Real life ghost ship – a fantastic location to set a story

6 Jun

From the ‘fact is stranger than fiction’ file, comes the story of SS Baychimo.

The Baychimo was a steel hulled ship, abandoned in arctic ice in 1931.

She was spotted again, still floating along, in 1933.

And 1934.

And 1935.

And 1939.

Amazingly, after more than three decades, she was seen again in 1962 and again in 1969.

No one knows whether she is STILL floating out there!

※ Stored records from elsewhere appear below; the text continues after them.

Simulation summary

When ZrHfPt (P4/nmm) is calculated with DFT (PBEsol), the cell volume per atom is 19.1 A^3/atom.

When V4FeW3 (Im-3m) is calculated with OFR2, the ΔEf is -0.08 eV/atom.

We ran DFT (PBEsol) on Zr2Ta3Al (Cmmm) (remark: doubtful: the cell and its end members may not have kept one structure) and found that its E_mix (ref. Ta5Al and Zr5Al, both Cmmm) is 106.5 meV per atom.

We ran TASK on TeS2 (P41212) and found that its computed minimum direct band gap is 1.748 eV.

When V2Fe (P-3m1) (at 7.5 GPa) is calculated with r2SCAN-L, the density of states within about 0.2 eV of the Fermi energy is 0.511 states/eV per atom.

We ran DFT (PBEsol) on stannite Ag2ZnGeS4 and found that its cell volume per atom is 20.9 A^3/atom.

We ran PET-OMAD-S (machine-learned potential) on PdCuS2 (Pmna) and found that its ΔEf is -0.30 eV/atom.

We ran r2SCAN meta-GGA on Rb2PdH6 (Fm-3m) (+1.6% uniaxial strain along [110]) and found that its lowest optical-branch frequency at the BZ center (negative for an imaginary mode) is 74.26 cm⁻¹, its orientationally averaged electronic relative permittivity εr,∞ is 2.650 and its long-wavelength index of refraction (isotropic average) is 1.628.

When InGaZnO4 (R3m) (-1% biaxial strain in the (0001) plane) is calculated with SevenNet-0 (machine-learned potential), the cell volume per atom is 12.0 A^3/atom.

We ran optB88-vdW on Ni2SnIn (P4/mmm) and found that its density of states within about 0.2 eV of the Fermi energy is 0.362 states/eV per atom and its average electron speed at the Fermi level is 6.742 10⁵ m/s.

We ran optB88-vdW on Zn3InAlSe5S (R3) and found that its cell volume per atom is 24.8 A^3/atom.

When Pb3Ge5 (Pmm2) is calculated with DFT-LDA, the lowest optical-branch frequency at the BZ center (negative for an imaginary mode) is 25.18 cm⁻¹.

We ran DFT (PBEsol) on beta-Sn (I4_1/amd) ((100) plane strained biaxially by +1.2%) and found that its cell volume per atom is 27.0 A^3/atom. In the lab, unstrained Sn (I41/amd) shows a volume of 27.05 Å³/atom (diffraction).

When Sc5InYN7 (R3m) is calculated with HISS, the computed bandgap energy is 1.79 eV.

When Ta3TiCo2 (Fmm2) is calculated with r2SCAN meta-GGA, the density of states within about 0.4 eV of the Fermi energy is 0.971 states/eV per atom.

When Hf2GaC (P6_3/mmc) is calculated with r2SCAN meta-GGA, the electrical resistivity at 300 K is 19.0 μΩ-cm.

There’s a short article on wikipedia, and the following article from Popular Science in 1936:

Locked five years in the grip of the polar ice pack, the steel trading ship Baychimo still defies the ravages of towering masses of pressure ice somewhere off the northwest coast of Alaska. Once the pride of the Hudson’s Bay Company’s fleet, the ill-fated steamer regularly transported valuable furs from the Arctic Ocean around the Alaskan coast to Vancouver, British Columbia, Canada. In 1931, the 1,300-ton boat became lodged in the grinding ice pack and was abandoned by its crew. High winds and a phenomenal rise in temperature broke up the ice and carried the ship off, and it was only after weeks of search that the Baychimo was located again. At the risk of their lives, the crew transferred most of the million-dollar fur cargo to dog sledges, and left the ship to the mercy of the arctic. Although no vessel had ever been known to withstand the grinding polar ice for more than two winters, Alaskan natives recently sighted a ship believed to be the Baychimo, still miraculously riding the frozen seas. When last boarded, in 1933, the derelict appeared to be practically unharmed. Aboard the vessel there lies a priceless collection of anthropological specimens gathered by Richard Finnie on a Canadian scientific expedition.